Section 167(3) of the Constitution says the Constitutional Court:

  • is the highest court in all constitutional matters;
  • may decide only constitutional matters and issues connected with decisions on constitutional matters; and
  • makes the final decision whether a matter is a constitutional matter or
  • whether an issue is connected with a decision on a constitutional matter.

Section 167(4) goes on to give the Constitutional Court exclusive jurisdiction in deciding disputes about the powers and constitutional status of branches of government. Only the Constitutional Court may:

  • decide disputes between organs of state in the national or provincial sphere concerning the constitutional status, powers or functions of any of those organs of state;
  • decide on the constitutionality of any parliamentary or provincial Bill;
  • decide on the constitutionality of any amendment to the Constitution; and
  • decide that parliament or the president has failed to fulfil a constitutional obligation.

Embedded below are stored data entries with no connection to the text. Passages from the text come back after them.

Values estimated by a neural network for possibly hypothetical materials (not calculations):

formula	functional	remark	result
amorphous In0.8Mg0.2O1.4 on InGaAs2	ML-r2SCAN with hybrid band edges	a learned potential made the glass; this method failed a lab check	CBO (In$_{0.8}$Mg$_{0.2}$O$_{1.4}$ minus InGaAs$_2$) -0.24 eV
amorphous Ta$_{0.9}$Zr$_{0.1}$O$_{2.45}$/1L tungsten diselenide insulator-semiconductor interface	ML-r2SCAN with hybrid band edges	a learned potential made the glass; this method failed a lab check	CBO (Ta$_{0.9}$Zr$_{0.1}$O$_{2.45}$ minus WSe$_2$) 0.29 eV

hexagonal AgCuGa2O4 (P-6m2), (0001) face by ML-r2SCAN → valence band maximum below the vacuum level 3.85 eV
hexagonal LaLu2N3 (P63/mmc), (11-20) face by ML-r2SCAN → valence band maximum below the vacuum level 2.90 eV
orthorhombic Ge3As4 (Pnma), (100) face by ML-r2SCAN → valence band maximum below the vacuum level 5.12 eV
hexagonal Ca3GeO5 (P63mc), (11-20) face by ML-r2SCAN → valence band maximum below the vacuum level 4.22 eV
rhombohedral Si6O9N2 (R-3c), (01-18) face by ML-r²SCAN+rVV10 → valence band maximum below the vacuum level 6.60 eV
monoclinic Pb2TeO4 (C2/c), (100) face by ML-r2SCAN → valence band maximum below the vacuum level 5.20 eV
Mg3Al2As4 (P-3m1), (10-10) surface by ML-r2SCAN → valence band maximum below the vacuum level 4.48 eV
monoclinic GeBiSe2S2 (P2/c), (120) face by ML-r²SCAN+rVV10 → valence band maximum below the vacuum level 5.66 eV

Of course, the duties that fall to the other courts are borne by the Constitutional Court too. All courts in South Africa have to apply the Constitution and the law “without fear, favour or prejudice” – section 165. And section 39(2) of the Bill of Rights makes special mention of the judiciary’s duty in interpreting and developing the law: it has to promote the spirit, purport and objects of the Bill of Rights.

In fact, the Constitutional Court, in the case of Carmichele v Minister of Safety and Security and another, held that the courts are “under a general duty to develop the common law when it deviates from the objectives of the country’s Bill of Rights”.